#### Task to carry out
Make an exact copy of every entry, from the first line to the last.
BEGIN Input for this task
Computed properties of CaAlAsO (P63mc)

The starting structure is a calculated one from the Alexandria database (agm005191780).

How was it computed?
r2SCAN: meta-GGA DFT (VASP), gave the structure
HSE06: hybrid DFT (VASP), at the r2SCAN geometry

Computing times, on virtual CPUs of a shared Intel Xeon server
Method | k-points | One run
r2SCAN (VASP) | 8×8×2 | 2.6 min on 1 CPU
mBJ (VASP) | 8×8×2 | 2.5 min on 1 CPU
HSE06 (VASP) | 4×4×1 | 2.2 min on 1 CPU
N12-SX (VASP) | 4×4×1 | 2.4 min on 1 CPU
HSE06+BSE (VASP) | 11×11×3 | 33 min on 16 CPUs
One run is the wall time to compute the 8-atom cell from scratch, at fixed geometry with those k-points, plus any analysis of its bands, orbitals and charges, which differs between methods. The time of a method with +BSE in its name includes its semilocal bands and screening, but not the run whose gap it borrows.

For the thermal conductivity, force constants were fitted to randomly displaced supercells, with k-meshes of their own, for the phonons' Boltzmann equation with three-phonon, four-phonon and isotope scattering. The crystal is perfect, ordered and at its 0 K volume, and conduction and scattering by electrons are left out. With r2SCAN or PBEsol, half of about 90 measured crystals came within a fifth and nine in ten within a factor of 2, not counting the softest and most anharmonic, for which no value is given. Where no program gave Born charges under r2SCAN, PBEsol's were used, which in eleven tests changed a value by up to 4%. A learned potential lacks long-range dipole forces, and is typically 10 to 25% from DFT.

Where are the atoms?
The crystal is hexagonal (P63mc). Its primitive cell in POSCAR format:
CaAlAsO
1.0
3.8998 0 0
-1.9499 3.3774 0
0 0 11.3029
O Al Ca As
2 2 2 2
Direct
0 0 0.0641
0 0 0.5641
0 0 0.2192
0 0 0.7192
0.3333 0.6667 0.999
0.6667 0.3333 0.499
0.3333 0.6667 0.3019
END Input for this task
#### Task solution
Computed properties of CaAlAsO (P63mc)

The starting structure is a calculated one from the Alexandria database (agm005191780).

How was it computed?
r2SCAN: meta-GGA DFT (VASP), gave the structure
HSE06: hybrid DFT (VASP), at the r2SCAN geometry

Computing times, on virtual CPUs of a shared Intel Xeon server
Method | k-points | One run
r2SCAN (VASP) | 8×8×2 | 2.6 min on 1 CPU
mBJ (VASP) | 8×8×2 | 2.5 min on 1 CPU
HSE06 (VASP) | 4×4×1 | 2.2 min on 1 CPU
N12-SX (VASP) | 4×4×1 | 2.4 min on 1 CPU
HSE06+BSE (VASP) | 11×11×3 | 33 min on 16 CPUs
One run is the wall time to compute the 8-atom cell from scratch, at fixed geometry with those k-points, plus any analysis of its bands, orbitals and charges, which differs between methods. The time of a method with +BSE in its name includes its semilocal bands and screening, but not the run whose gap it borrows.

For the thermal conductivity, force constants were fitted to randomly displaced supercells, with k-meshes of their own, for the phonons' Boltzmann equation with three-phonon, four-phonon and isotope scattering. The crystal is perfect, ordered and at its 0 K volume, and conduction and scattering by electrons are left out. With r2SCAN or PBEsol, half of about 90 measured crystals came within a fifth and nine in ten within a factor of 2, not counting the softest and most anharmonic, for which no value is given. Where no program gave Born charges under r2SCAN, PBEsol's were used, which in eleven tests changed a value by up to 4%. A learned potential lacks long-range dipole forces, and is typically 10 to 25% from DFT.

Where are the atoms?
The crystal is hexagonal (P63mc). Its primitive cell in POSCAR format:
CaAlAsO
1.0
3.8998 0 0
-1.9499 3.3774 0
0 0 11.3029
O Al Ca As
2 2 2 2
Direct
0 0 0.0641
0 0 0.5641
0 0 0.2192
0 0 0.7192
0.3333 0.6667 0.999
0.6667 0.3333 0.499
0.3333 0.6667 0.3019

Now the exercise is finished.